The message, in capital letters and in English, said those writing were foreign inmates being forced to work against their will in the Zheijiang Yunguang Printing factory in China. Their prison is the Qingpu Prison in China and the prisoners were desperate to get help.

Their message asked the reader to get in touch with “Mr.

Peter Humphrey” and gave brief contact details. Humphrey turned out to be a former private investigator and British journalist, who had spent around two years in the Chinese prison. The prisoner writing the note believed Humphrey could help bring the story of their mistreatment in prison into the public eye.

It was Florence’s father, Ben, who managed to contact Humphrey via the social media site LinkedIn.

The journalist said he believed the cry for help had been written by former cellmates he had met in Qingpu Prison, where he was incarcerated on “bogus charges” and never received a court hearing.

Humphrey then got in touch with other former cellmates who confirmed people in the prison were forced to work in the factory.

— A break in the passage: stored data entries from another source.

Relaxed structures: PtPdGeSi

Films of PtPdGeSi with (100) faces were cut to different thicknesses. Each has the bulk's composition, and bare surfaces. Indices refer to the conventional cell of the ordered crystal (Pmn21). The in-plane lattice was held at the bulk's, and all atoms relaxed.

The (100) surface of PtPdGeSi (Pmn21), 7.2 Å film, relaxed in PBEsol (GPAW):
16
Lattice="5.6851 0 0 0 6.0575 0 0 0 18.3673" pbc="T T F"
Ge 0.438 3.469 6.439
Si 3.243 5.703 6.627
Pt 1.429 1.177 6.702
Pd 4.209 1.829 6.672
Pt 4.23 4.201 8.208
Ge 5.379 0.466 8.319
Si 2.475 2.535 8.291
Pd 1.494 4.85 8.322
Pd 4.191 1.822 10.045
Ge 0.306 3.495 10.048
Si 3.21 5.563 10.076
Pt 1.455 1.172 10.159
Si 2.442 2.674 11.741
Pt 4.256 4.206 11.665
Pd 1.476 4.858 11.696
Ge 5.247 0.44 11.929
Relaxed structures: N

Hydrostatic pressure was applied to N. The atoms and the lattice relaxed at each pressure.

N (P-1), relaxed in rev-vdW-DF2 (Quantum ESPRESSO) (doubtful):
{"group": "P-1", "cell": {"a": 4.0, "b": 4.003, "c": 5.242, "alpha": 90.53, "beta": 90.93, "gamma": 90.08}, "sites": [["N", "2i", 0.0977, 0.9021, 0.9981], ["N", "2i", 0.4025, 0.4022, 0.507]]}

N (P-1), at 1 GPa, relaxed in rev-vdW-DF2 (Quantum ESPRESSO):
{"group": "P-1", "cell": {"a": 3.763, "b": 3.767, "c": 4.987, "alpha": 89.39, "beta": 89.05, "gamma": 89.96}, "sites": [["N", "2i", 0.1038, 0.8958, 0.0016], ["N", "2i", 0.3965, 0.3962, 0.4927]]}

N (P-1), at 3 GPa, relaxed in rev-vdW-DF2 (Quantum ESPRESSO):
{"group": "P-1", "cell": {"a": 3.488, "b": 3.537, "c": 4.926, "alpha": 90.78, "beta": 98.21, "gamma": 90.43}, "sites": [["N", "2i", 0.0964, 0.8922, 0.9641], ["N", "2i", 0.4078, 0.3946, 0.5428]]}

Relaxed structures from a DFT study of Mn on Ti's site in TiSi2 (Fddd)

They can include metastable forms and reference structures, such as a clean host or a free molecule. Learned potentials proposed many of the starting structures, and made any amorphous part.

A periodic cell (MnSi64Ti31, net moment 1.3 μB), relaxed in r2SCAN:
96
Lattice="0 8.2282 -8.5201 0 -8.2282 -8.5201 -9.5583 8.2282 0" pbc="T T T"
Si -1.195 -0.719 -14.91
Ti -1.195 2.057 -14.91
Si -3.586 3.401 -14.91
Si -5.979 4.838 -14.91
Ti -8.368 6.169 -14.911
Si -8.362 8.941 -14.91
Si 0 -2.791 -12.775
Si -2.391 -1.335 -12.776
Ti 0 -0.003 -12.779
Si -2.396 1.338 -12.781
Si -4.776 2.776 -12.779
Ti -7.185 4.1 -12.789
Ti -2.39 4.117 -12.779
Si -4.784 5.453 -12.784
Si -7.163 6.889 -12.784
Si -7.172 9.567 -12.779
Si -9.552 11.004 -12.781
Si -1.197 -4.841 -10.653
Ti -1.198 -2.057 -10.65
Si -3.587 -0.715 -10.655
Si -5.974 0.716 -10.65
Ti -8.372 2.058 -10.66
Si -5.974 3.393 -10.65
Si -8.361 4.836 -10.651
Ti -5.974 6.171 -10.65
Ti -1.191 6.171 -10.65
Si -3.587 7.507 -10.651
Si -5.974 8.949 -10.65
Si -8.361 13.057 -10.655
Si -1.197 0.727 -10.647
Ti -3.576 2.058 -10.641
Si -1.192 3.387 -10.647
Si -3.587 4.836 -10.649
Si -8.361 7.507 -10.649
Ti -8.372 10.284 -10.641
Si -2.396 -5.452 -8.519
Ti 0 -4.112 -8.521
Si -2.391 -2.779 -8.524
Si -4.777 -1.343 -8.523
Si 0 -1.323 -8.525
Ti -7.165 0.001 -8.518
Ti -2.386 -0.008 -8.523
Si -9.552 1.338 -8.519
Si -4.778 1.341 -8.524
Si -0.019 1.334 -8.477
Si -7.172 2.776 -8.522
Si -2.37 2.78 -8.477
Ti -4.763 4.1 -8.512
Ti -0.003 4.122 -8.523
Si -2.389 5.437 -8.525
Si -7.163 5.453 -8.516
Si -4.784 6.889 -8.516
Ti -7.185 8.243 -8.512
Ti -2.39 8.226 -8.521
Si -4.776 9.567 -8.522
Si -7.17 11.001 -8.524
Ti -4.783 12.342 -8.518
Si -7.171 13.685 -8.523
Si -9.557 15.122 -8.524
Si -1.195 -3.395 -6.39
Ti -3.58 -2.055 -6.391
Si -5.969 -0.724 -6.39
Si -1.195 -0.734 -6.39
Si -3.59 0.707 -6.406
Ti -5.963 2.057 -6.39
Mn -1.195 2.057 -6.39
Si -8.362 3.401 -6.39
Si -3.59 3.407 -6.374
Si -5.969 4.838 -6.39
Si -1.195 4.848 -6.39
Ti -8.368 6.173 -6.389
Ti -3.58 6.169 -6.389
Si -5.979 7.504 -6.39
Si -8.357 8.935 -6.374
Si -3.586 8.941 -6.39
Ti -5.985 10.285 -6.39
Si -8.357 11.635 -6.406
Si -2.389 -1.323 -4.255
Ti -4.763 0.014 -4.269
Ti -0.003 -0.008 -4.257
Si -2.37 1.334 -4.303
Si -4.778 2.773 -4.256
Si -0.019 2.78 -4.303
Ti -7.165 4.114 -4.262
Ti -2.386 4.122 -4.257
Si -9.557 5.449 -4.256
Si -4.777 5.457 -4.258
Si -7.171 6.885 -4.258
Ti -4.783 8.229 -4.262
Si -7.17 9.569 -4.256
Si -1.192 0.727 -2.133
Ti -3.576 2.056 -2.139
Si -5.974 3.398 -2.13
Si -3.587 4.829 -2.125
Ti -5.974 6.171 -2.13
Si -8.361 7.513 -2.125

Relaxed surfaces of GaSnO2 (R-3m)

Miller indices refer to the conventional cell with roughly a = 3.1 Å, c = 19.9 Å. A slab's termination, or an adsorbate's site, needn't be the most stable one. Unless it was free, the lattice is the bulk crystal's, which may come from another functional.

A (01-18) slab with Sn2 beyond the crystal's formula (Ga12O24Sn14), relaxed in r2SCAN:
50
Lattice="3.0464 0 0 0 19.292 0 0 0 26.9144" pbc="T T F"
Sn 0 7.486 6.916
Sn 1.523 5.232 8.6
O 0 8.557 8.749
Sn 1.523 15.042 8.875
O 0 0.876 9.017
O 0 17.641 9.031
Ga 1.523 9.906 9.218
O 0 11.047 9.169
Ga 1.523 18.952 9.173
Sn 0 2.671 10.235
O 1.523 6.452 10.361
Sn 0 12.777 10.616
Ga 0 7.791 10.675
O 1.523 15.919 10.787
O 1.523 9.05 10.913
Ga 0 17.261 10.958
O 1.523 18.541 11.079
O 0 4.486 12.216
Ga 1.523 5.724 12.336
Sn 1.523 1.035 12.51
O 0 7.086 12.489
O 0 14.099 12.614
Sn 1.523 10.86 12.695
Ga 1.523 15.366 12.774
O 0 16.703 12.825
O 1.523 2.663 14.089
Ga 0 4 14.141
Sn 0 8.506 14.22
O 1.523 5.266 14.3
O 1.523 12.28 14.426
Sn 0 18.331 14.404
Ga 0 13.642 14.578
O 1.523 14.88 14.699
O 0 0.825 15.835
Ga 1.523 2.105 15.956
O 0 10.316 16.001
O 0 3.447 16.128
Ga 1.523 11.575 16.239
Sn 1.523 6.589 16.298
O 0 12.914 16.553
Sn 1.523 16.695 16.679
Ga 0 0.414 17.741
O 1.523 8.318 17.745
Ga 0 9.46 17.696
O 1.523 1.724 17.884
O 1.523 18.489 17.898
Sn 0 4.323 18.039
O 1.523 10.808 18.165
Sn 0 14.134 18.314
Sn 1.523 11.879 19.998

A (01-18) slab with Sn2 beyond the crystal's formula (Ga12O24Sn14), relaxed in r2SCAN:
50
Lattice="3.0464 0 0 0 19.292 0 0 0 25.3584" pbc="T T F"
Sn 1.523 5.627 6.973
Sn 1.523 14.968 7.13
O 0 8.372 7.26
O 0 10.883 7.364
Ga 1.523 9.645 7.469
Sn 0 12.59 8.647
Sn 0 3.303 8.725
O 1.523 6.516 8.881
O 1.523 15.944 9.008
Ga 0 7.866 9.143
O 1.523 18.466 9.231
O 1.523 9.131 9.368
Ga 0 17.325 9.362
O 0 4.5 10.486
Sn 1.523 0.981 10.598
Ga 1.523 5.839 10.767
Sn 1.523 10.852 10.916
O 0 14.061 10.918
O 0 7.125 10.956
Ga 1.523 15.292 11.028
O 0 16.652 11.136
O 1.523 2.582 12.361
Ga 0 3.858 12.506
O 1.523 5.178 12.587
Sn 0 8.721 12.679
Sn 0 18.367 12.679
O 1.523 12.264 12.772
Ga 0 13.583 12.852
O 1.523 14.86 12.997
O 0 0.79 14.222
Ga 1.523 2.149 14.331
O 0 3.381 14.441
Sn 1.523 6.589 14.442
O 0 10.317 14.402
Ga 1.523 11.602 14.591
Sn 1.523 16.461 14.76
O 0 12.941 14.873
Ga 0 0.116 15.996
O 1.523 8.31 15.991
O 1.523 18.267 16.128
Ga 0 9.575 16.216
O 1.523 1.497 16.351
O 1.523 10.925 16.477
Sn 0 14.139 16.633
Sn 0 4.852 16.711
Ga 1.523 7.796 17.889
O 0 6.559 17.994
O 0 9.07 18.098
Sn 1.523 2.473 18.228
Sn 1.523 11.815 18.386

In fact, this has been going on for some two years.

Humphrey added that he is sure this was a collective message on behalf of all the wrongly imprisoned foreign inmates who were forced to create Christmas cards and tags.

Chinese factory passed audit

Tesco had audited Zheijiang Yunguang Printing prior to ordering cards, which were sold by the supermarket chain to aid charities. Their audit showed no evidence of wrongdoing, but it now turns out the Chinese factory has violated Tesco’s rules against the use of prison labor. Tesco released a statement to say they are stunned by the news of forced labor and the supermarket giant was immediately cutting ties with the manufacturer.

The Christmas cards normally allow Tesco to donate hundreds of thousands each year to various charities in the UK.